An account of the genealogy of Jesus the Messiah, the son of David, the son of Abraham. Abraham was the father of Isaac, and Isaac the father of Jacob, and Jacob the father of Judah and his brothers, and Judah the father of Perez and Zerah by Tamar, and Perez the father of Hezron, and Hezron the father of Aram, and Aram the father of Aminadab, and Aminadab the father of Nahshon, and Nahshon the father of Salmon, and Salmon the father of Boaz by Rahab, and Boaz the father of Obed by Ruth, and Obed the father of Jesse, and Jesse the father of King David.

And David was the father of Solomon by the wife of Uriah, and Solomon the father of Rehoboam, and Rehoboam the father of Abijah, and Abijah the father of Asaph, and Asaph the father of Jehoshaphat, and Jehoshaphat the father of Joram, and Joram the father of Uzziah, and Uzziah the father of Jotham, and Jotham the father of Ahaz, and Ahaz the father of Hezekiah, and Hezekiah the father of Manasseh, and Manasseh the father of Amos, and Amos the father of Josiah, and Josiah the father of Jechoniah and his brothers, at the time of the deportation to Babylon.
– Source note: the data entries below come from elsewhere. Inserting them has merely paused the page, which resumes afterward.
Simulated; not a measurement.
{"formula": "SrAg2Zn9", "space_group": "R-3m", "property": "optical response and colour of a metal", "method": {"name": "r²SCAN", "program": "dft", "known_error": "In our tests on 21 metals, its reflectance near 633 nm missed the measured one by 4 percentage points in the median, but by 19 to 28 in copper, TiN and AuAl₂, and in an earlier test by 38 in VN."}, "notes": ["The spectrum is that of independent particles, without local fields or spin–orbit coupling. The free electrons' damping isn't calculated, but taken as 0.1 eV. The transitions between bands are smeared by 0.1 eV, and their lifetimes, which would smooth peaks and dips, are left out.", "A reflectance is a flat surface's at normal incidence, and the colour is that of its mirror reflection in daylight. They and ε are means over polarisations. The film is free-standing and has that mean ε, and the sunlight is AM1.5G. The sphere is far smaller than the wavelength, and a value for a range is a mean over photon energy. The dip is the lowest clear local minimum from 390 to 750 nm, and its place is only rough.", "The lowest plasmon is taken as the first energy at which ε₁ rises through zero with an ε₂ under 2, or under 5 if that zero is sharp. The strongest peak of energy loss can lie far higher. Over 8 eV ε₁ often grazes zero, so the plasmon can be many eV wide, and another zero could have counted. Its energy hasn't been tested against measurement."], "values": {"unscreened_plasma_energy_of_free_electrons_eV": 3.91, "least_unscreened_plasma_energy_over_polarisations_eV": 3.49, "polarisation_of_plasmon_and_onset": "across c", "lowest_plasmon_eV": 11.36, "interband_onset_eV": null, "reflectance_percent": {"450 nm": 68, "550 nm": 65, "633 nm": 65, "650 nm": 64}, "permittivity_at_633_nm": {"ε1": -7.1, "ε2": 30}, "dip_in_reflectance": {"wavelength_nm": 670, "reflectance_percent": 64}, "interband_ε2": {"0.5 eV": 89, "0.75 eV": 73, "1 eV": 68, "1.25 eV": 45, "1.5 eV": 39, "2 eV": 30, "3 eV": 15, "5 eV": 3.3}, "plasmonic_quality_−ε1/ε2_at_633_nm": 0.24, "colour_CIELAB": {"L*": 85, "a*": 1, "b*": -2, "C*": 2}, "sunlight_absorbed_by_an_opaque_piece_percent": 32, "daylight_through_a_10_nm_film_percent": 14, "width_of_hyperbolic_range_eV": 0.0, "absorption_of_a_small_sphere_in_water_um2_per_um3": {"400 to 700 nm": 10, "700 to 1350 nm": 3.4}, "mean_interband_ε2_from_800_to_2500_nm": 62}, "structure": {"cell": {"a": 5.232, "c": 24.867}, "sites": [["Sr", "3a", 0, 0, 0], ["Ag", "6c", 0, 0, 0.1405], ["Zn", "3b", 0, 0, 0.5], ["Zn", "6c", 0, 0, 0.3335], ["Zn", "18h", 0.1635, 0.8365, 0.2456]], "relaxed_in": "r²SCAN", "starting_structure": "a calculated one from the Alexandria database"}, "ground_state": {"method": "r²SCAN", "program": "dft", "energy_above_hull_meV_per_atom": 76, "magnetic_order": "none"}, "notes_on_the_results": {"notes": ["The free electrons' plasma energy is 3.91 eV (4.1 across c and 3.5 along c). The plasmon is given for light polarised across c, where the crystal conducts best. That polarisation's ε₁ first rises through zero at 0.38 eV, but with an ε₂ of 92 that is too damped to count as a plasmon. The lowest zero that is sharp, or has little loss, is the plasmon at 11.36 eV.", "Up to 8 eV, the mean ε₂ of the transitions between bands has a local peak of 89 at 0.6 eV. For light polarised across c, the ε₂ of the transitions between bands is already over 1 at 0.3 eV, the lowest energy that is looked at, so no onset is given. A clear window, in which it stays under 1 just above the plasmon, is looked for only where the plasmon lies under 5 eV.", "At 633 nm, depending on the polarisation, it reflects 63% across c and 67% along c, a contrast of 4 points.", "The absorption of a small sphere of it in water has no strong, clear peak between 0.5 and 5 eV, but rises to 131 μm² per μm³ by 5 eV. The sphere's plasmon needs ε₁ near −3.5 and a small ε₂.", "From 0.67 eV to 1.42 eV, ε₁ is negative for one polarisation and positive for another, and that is the widest of several such stretches. But to count as hyperbolic it has to be larger in size than ε₂ in both, and no such range is 0.05 eV wide. Within that stretch it comes nearest at 1.28 eV, where ε is −22 + 41i across c and 14 + 53i along c."]}, "run_times": {"this_property": ["r²SCAN single point with independent-particle optics (12 atoms, 338 k-points, 169-point k-mesh for the optics, 143 bands, k·p interpolation between the k-points): 72 s on 4 vCPUs (AMD EPYC)."]}}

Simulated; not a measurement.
{"formula": "Ba2NiTe4O10Cl2", "space_group": "P-1", "property": "relaxed structure and formation energy", "method": {"name": "r²SCAN+U (U = 2.4 eV on Ni)", "program": "our DFT code", "known_error": "On oxides and halides with a U in our tests, it missed measured formation enthalpies by 0.03 eV per atom and volumes by 1% on average. Its competing phases and elements may have used any of our builds. Put on one zero, their energies agreed within 0.13 meV per atom in nine of ten, but about one magnetic run in fifty ended in another state."}, "notes": ["A learned potential took the relaxation's first steps, and DFT finished it. No distortion of lower symmetry was looked for, except any that an order of spins or orbitals brings, so the crystal may be unstable against one.", "The values with spin–orbit coupling rest on a further run, with no atom moved and the spins started along c. All the others leave it out. In our tests on six compounds, our DFT code and VASP differed by 0.01 eV per atom on average in the coupling's effect on the formation energy.", "The hull is built from a list of measured and predicted phases of these elements, in the same method. Most of those were relaxed by a learned potential and then loosely by DFT, which in a few left the potential's cell as it was.", "The energies of the metals with a U, and of O₂, F₂ and Cl₂, each have a shift that is fitted to measured formation enthalpies.", "A label such as Te1 counts that element's sites, in the structure's order.", "Our list of phases has no other structure of this formula, so none was compared.", "Its gap is called direct or indirect in the zone of the magnetic cell, which is twice as large as the crystal's primitive cell and folds its bands.", "In our tests on oxides of divalent Mn or Ni, the gap in r²SCAN with a U was mostly too narrow, by up to 1.8 eV.", "r²SCAN+U can choose the wrong magnetic order, or give one to a crystal that really has none."], "values": {"formation_energy_eV_per_atom": -1.763, "energy_above_hull_meV_per_atom": 0, "band_gap_eV": 3.59, "gap_is_direct": false, "least_direct_gap_eV": 3.64, "density_g_per_cm3": 5.05, "volume_Å3_per_atom": 18.62, "magnetic_order": "antiferromagnetic", "kind_of_order_is_decided_in_this_method": true, "net_moment_μB_per_formula_unit": 0.0, "formation_energy_with_spin_orbit_eV_per_atom": -1.752, "band_gap_with_spin_orbit_eV": 3.57, "dimensions_of_bonding": 3, "is_polar": false, "nearest_neighbours_Å": {"Te–O": 1.85, "Ni–O": 2.05, "Ni–Cl": 2.48, "Ba–O": 2.7}, "neighbours": {"Ba": "8 O at 2.70 to 3.16 Å and 1 Cl at 3.12 Å [1 more O at 3.57 Å]", "Ni": "4 O (2 at 2.05 and 2 at 2.07 Å) and 2 Cl at 2.48 Å [NiO₄Cl₂ octahedron, angles 86 to 94°]", "Te1": "4 O at 1.85 to 2.23 Å", "Te2": "3 O (1 at 1.86, 1 at 1.91 and 1 at 1.96 Å) [TeO₃ trigonal pyramid]", "Cl": "1 Ni at 2.48 Å and 1 Ba at 3.12 Å", "O1": "1 Te at 1.85 Å and 3 Ba (1 at 2.70, 1 at 2.74 and 1 at 3.16 Å)", "O2 and O4": "1 Te at 1.86 to 1.91 Å, 1 Ni at 2.05 to 2.07 Å (Te–O–Ni 105 to 119°) and 1 Ba at 2.75 to 2.87 Å", "O3": "2 Te at 1.91 and 2.23 Å (103° apart) and 2 Ba at 2.88 and 2.96 Å", "O5": "2 Te at 1.96 and 2.05 Å (129° apart) and 1 Ba at 2.85 Å"}, "shortest_distances_of_other_pairs_Å": {"Ba–Ni": 3.5}, "lowest_mixture_of_other_formulas": [{"formula": "BaTe3O7", "space_group": "P2_1/c", "share_of_atoms": 0.386, "formation_energy_eV_per_atom": -1.656, "structure_is_from": "the Materials Project"}, {"formula": "Ni2Te3O8", "space_group": "C2/c", "share_of_atoms": 0.342, "formation_energy_eV_per_atom": -1.225, "structure_is_from": "the Materials Project"}, {"formula": "Ba3(Te2O5)(TeO3)Cl2", "space_group": "Pnma", "share_of_atoms": 0.14, "formation_energy_eV_per_atom": -2.172, "structure_is_by_analogy": true}, {"formula": "BaCl2", "space_group": "Fm-3m", "share_of_atoms": 0.132, "formation_energy_eV_per_atom": -2.935, "structure_is_from": "the Materials Project"}], "energy_above_that_mixture_meV_per_atom": -14}, "structure": {"cell": {"a": 5.531, "b": 7.846, "c": 8.992, "alpha": 92.51, "beta": 101.71, "gamma": 111.06}, "sites": [["Ba", "2i", 0.2875, 0.1661, 0.3883], ["Ni", "1a", 0, 0, 0], ["Te", "2i", 0.0478, 0.6267, 0.362], ["Te", "2i", 0.4725, 0.8129, 0.1024], ["Cl", "2i", 0.1449, 0.3323, 0.0897], ["O", "2i", 0.1352, 0.8373, 0.4951], ["O", "2i", 0.1621, 0.0725, 0.8154], ["O", "2i", 0.2363, 0.5104, 0.4963], ["O", "2i", 0.3759, 0.0221, 0.1144], ["O", "2i", 0.4032, 0.7569, 0.3037]], "relaxed_in": "r²SCAN+U (U = 2.4 eV on Ni)", "before_relaxation": {"source": "a calculated one from the Open Quantum Materials Database", "space_group": "P-1", "cell": {"a": 5.49, "b": 7.757, "c": 8.915, "alpha": 92.5, "beta": 102.08, "gamma": 110.68}, "sites": [["Ba", "2i", 0.2924, 0.1682, 0.3891], ["Ni", "1a", 0, 0, 0], ["Te", "2i", 0.0434, 0.6257, 0.359], ["Te", "2i", 0.4723, 0.8083, 0.0953], ["Cl", "2i", 0.1443, 0.3396, 0.0879], ["O", "2i", 0.1409, 0.8399, 0.498], ["O", "2i", 0.1562, 0.0774, 0.816], ["O", "2i", 0.2393, 0.5075, 0.4976], ["O", "2i", 0.3804, 0.027, 0.113], ["O", "2i", 0.4047, 0.7537, 0.3009]]}}, "notes_on_the_results": {"notes": ["The lowest orders that were compared lie within 1 meV per magnetic atom of each other, so in this method the crystal would order only below about 10 K, if at all, unless other pairs of spins couple more strongly.", "Through its 1 Cl and 8 O, Ba shares faces with 1 Ni and 1 Te, edges with 3 Ba and 1 Te, and corners with 2 Ba and 6 Te. Through its 2 Cl and 4 O, Ni shares faces with 2 Ba, and corners with 4 Te. Through its 4 O, Te1 shares a face with 1 Ba, edges with 1 Ba and 1 Te, and corners with 3 Ba and 1 Te (Te–O–Te 129°). Through its 3 O, Te2 shares corners with 3 Ba, 2 Ni and 1 Te (Te–O–Te 129°).", "The formation energy is relative to bcc Ba, Ni's fitted energy, trigonal Te, Cl₂'s fitted energy and O₂'s fitted energy.", "The BaCl₂ in the mixture lies 4 meV per atom below its usual form, which is in space group Pnma (COD 1528836).", "Occupations of the d shells' natural orbitals, out of 1 for each spin, with U = 2.4 eV on Ni: Ni, majority 1.00 × 3, 0.99 × 2 and minority 1.00 × 3, 0.16, 0.14."]}, "run_times": {"relaxation_and_ground_state": ["The learned potential PET-OMat, first guess at the structure, which DFT may not use (19 atoms): 11 s on 4 vCPUs (AMD EPYC).", "Our DFT code, r²SCAN+U single point, 15 runs (spin-polarised): from 9 s (19 atoms, 24 k-points) to 45 s (38 atoms, 60 k-points) on 16 vCPUs (AMD EPYC), summing to 4.8 min.", "Our DFT code, r²SCAN+U single point (19 atoms, 24 k-points, light settings): 12 s on 4 vCPUs (AMD EPYC).", "Our DFT code, r²SCAN+U relaxation (19 atoms, 24 k-points, spin-polarised, 8 steps): 24 s on 16 vCPUs (AMD EPYC).", "Our DFT code, r²SCAN+U single point with band energies, 3 runs (38 atoms, spin-polarised): from 22 s (12 k-points, bands at 12 k-points) to 2.0 min (60 k-points, bands at 94 k-points) on 16 vCPUs (AMD EPYC), summing to 4.2 min.", "Our DFT code, r²SCAN+U+SOC single point with band energies (38 atoms, 12 k-points, bands at 12 k-points): 10 min on 16 vCPUs (AMD EPYC).", "Together these used 5.2 vCPU-hours."]}}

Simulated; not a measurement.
{"formula": "Ba3V4O13", "space_group": "C2/c", "property": "relaxed structure and ground state", "method": {"name": "r²SCAN+D3", "program": "dft", "in_general": "The crystal is relaxed with density functional theory in a plane-wave PAW code, using r²SCAN+D3, with spin. That is r²SCAN, a meta-GGA functional, with the D3(BJ) correction for dispersion forces. DFT starts from a learned potential's guess (PET-MAD or PET-OMat) where that lies near the starting structure, and from the starting structure too where the guess goes far. A few collinear magnetic orders are tried wherever a moment survives, and the relaxation keeps the starting symmetry unless such an order lowers it. All this is at 0 K, for perfectly ordered crystals, without zero-point energy, spin–orbit coupling or a Hubbard U. D3 adds an attraction between pairs of atoms, whose strength goes by their elements and their numbers of neighbours. It is used with Becke–Johnson damping and without its three-body term. D4 has one, but its pair terms differ too, since they depend on charges and have other fitted numbers. In the binding between layers, chains or molecules, that difference outweighed the triples in about half of 38 crystals that we compared. For some elements the pairs' strength can change abruptly with the number of neighbours, which put steps of up to 75 meV per atom in the energies of their measured crystals as we scaled the cells. Such steps turned up with Cr, Mn, Fe, Co, Ni, Ge, Mo, Tc, Ru, Pd, In, Sn, W, Re, Tl and Pb, though seldom with some of them."}, "structure": {"cell": {"a": 15.958, "b": 8.842, "c": 10.167, "beta": 112.48}, "sites": [["Ba", "4e", 0, 0.1027, 0.25], ["Ba", "8f", 0.204, 0.1684, 0.6923], ["V", "8f", 0.0913, 0.1919, 0.0006], ["V", "8f", 0.112, 0.4794, 0.3676], ["O", "4e", 0, 0.4278, 0.25], ["O", "8f", 0.0199, 0.1598, 0.5469], ["O", "8f", 0.1148, 0.3922, 0.001], ["O", "8f", 0.1308, 0.0935, 0.8948], ["O", "8f", 0.1443, 0.1357, 0.1707], ["O", "8f", 0.1624, 0.3189, 0.4368], ["O", "8f", 0.1674, 0.4477, 0.7756]], "relaxed_in": "r²SCAN+D3", "starting_structure": "a measured one from the Crystallography Open Database", "before_relaxation": {"space_group": "C2/c", "cell": {"a": 16.1, "b": 8.947, "c": 10.173, "beta": 114.39}, "sites": [["Ba", "4e", 0, 0.1186, 0.25], ["Ba", "8f", 0.2056, 0.1639, 0.6982], ["V", "8f", 0.092, 0.1864, 0.0027], ["V", "8f", 0.1147, 0.4885, 0.3688], ["O", "4e", 0, 0.437, 0.25], ["O", "8f", 0.0202, 0.1669, 0.5463], ["O", "8f", 0.1273, 0.3801, 0.0062], ["O", "8f", 0.1277, 0.0811, 0.9004], ["O", "8f", 0.1455, 0.1336, 0.1771], ["O", "8f", 0.1645, 0.3283, 0.4408], ["O", "8f", 0.1674, 0.4442, 0.7731]]}}, "values": {"volume_Å3_per_atom": 16.57, "density_g_per_cm3": 4.13, "formation_energy_eV_per_atom": -2.953, "band_gap_eV": 3.39, "least_direct_gap_eV": 3.44, "magnetic_order": "none"}, "measured": ["Measured at an unlisted temperature: a = 16.100 Å, b = 8.947 Å, c = 10.173 Å and β = 114.39° (Gatehouse et al., Journal of Solid State Chemistry 71, 390, 1987; COD 1529972). The relaxed volume is 0.7% smaller. In the measured cell, the relaxed fractional coordinates put every atom within 0.22 Å of its measured place."], "notes_on_the_results": {"notes": ["Relaxed Ba₃V₄O₁₃: space group C2/c, 40 atoms in the primitive cell, 16.57 Å³ per atom, 4.13 g/cm³", "Neighbours: Ba1 has 11 O at 2.68 to 3.20 Å. Ba2 has 9 O (8 at 2.74 to 2.90 and 1 at 3.39 Å) [1 more O at 3.63 Å]. V1 and V2 have 4 O at 1.64 to 1.81 Å [VO₄ tetrahedron, angles 105 to 114°]. O1 has 2 V at 1.79 Å (150° apart) and 1 Ba at 2.88 Å. O2, O5 and O6 have 1 V at 1.65 to 1.68 Å and 3 Ba at 2.73 to 3.20 Å. O3 has 2 V at 1.76 and 1.81 Å (133° apart) and 1 Ba at 3.39 Å. O4 and O7 have 1 V at 1.64 to 1.68 Å and 2 Ba at 2.68 to 2.81 Å. The shortest V–V distance is 3.28 Å and Ba–V 3.46 Å.", "DFT ends in this structure both from the starting structure and from a learned potential's guess.", "Formation energy: −2.953 eV per atom, from bcc Ba (space group Im-3m), bcc V (space group Im-3m) and O₂ molecules.", "Magnetism: no moments survive from a start with parallel spins.", "Band gap (r²SCAN+D3): 3.39 eV, indirect, from the zone-boundary point k = (0, 0, 0.5) to the zone-boundary point k = (1, 0, 0). The least direct gap is 3.44 eV, at the zone-boundary point k = (0.5, 0.5, −0.5). Here k is in the reciprocal axes of the conventional cell."]}, "run_times": {"this_calculation": ["The learned potential PET-OMat, first guess at the structure, which DFT may not use (40 atoms): 14 s on 4 vCPUs (AMD EPYC).", "r²SCAN+D3 single point, 3 runs (40 atoms): from 9 s (16 k-points, spin-polarised) to 18 s (60 k-points) on 16 vCPUs, summing to 40 s.", "r²SCAN+D3 relaxation, 2 runs (40 atoms): 16 s (12 k-points, 6 steps) and 18 s (18 k-points, 8 steps) on 16 vCPUs.", "r²SCAN+D3 single point with band energies, 2 runs (40 atoms, 18 k-points): 17 s (bands at 46 k-points) and 25 s (bands at 33 k-points) on 16 vCPUs (AMD EPYC).", "s-dftd3, D3 dispersion energies at several volumes (40 atoms): 1 s on 4 vCPUs (AMD EPYC).", "Together these used 32 vCPU-minutes."]}}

And after the deportation to Babylon: Jechoniah was the father of Salathiel, and Salathiel the father of Zerubbabel, and Zerubbabel the father of Abiud, and Abiud the father of Eliakim, and Eliakim the father of Azor, and Azor the father of Zadok, and Zadok the father of Achim, and Achim the father of Eliud, and Eliud the father of Eleazar, and Eleazar the father of Matthan, and Matthan the father of Jacob, and Jacob the father of Joseph the husband of Mary, of whom Jesus was born, who is called the Messiah.

So all the generations from Abraham to David are fourteen generations; and from David to the deportation to Babylon, fourteen generations; and from the deportation to Babylon to the Messiah, fourteen generations.
( Matthew 1.1-17)

I registered with a genealogy website. The thing is that I had been watching those programmes where people traced their family – such as on ‘Who do you think you are?’ I wanted to know who I was, where I’d come from, what stock I was from. I knew a bit of course. I had listened to both of my grandmothers tell their own tales of family and houses, of distant memories and of people who had gone before them. I was under no illusion. I knew that I wasn’t blue bloodied or from wealthy landowners, I knew that I would be from more simple working folk. So it was really interesting when the information started to gather, when the clues came up and the digitalised records started to link up and there was something of a family tree developing.

My paternal grandmother had always told me that the ‘Nunn’s’ were originally cabinet makers from Ipswich and, lo and behold, I found my way back to the eighteenth century and Alfred Nunn and ‘Nunn’s Yard’ where the workshop was and a maid and an apprentice were housed. My maternal grandmother had told me about a thatched cottage in a village called Kirby Muxloe in Leicestershare and how in the past a ‘Rainbow’ married a ‘Fairy’. And there it all was – a farm worker’s cottage and a Mr Rainbow marrying a Miss Fairy.

My maternal great-great-grandparents

My maternal great-great-grandparents

Like pieces of a jigsaw it was coming together and making a bigger picture, and the roots, or is it the branches, were being put in place, that complicated web which describes our lineage, who we are.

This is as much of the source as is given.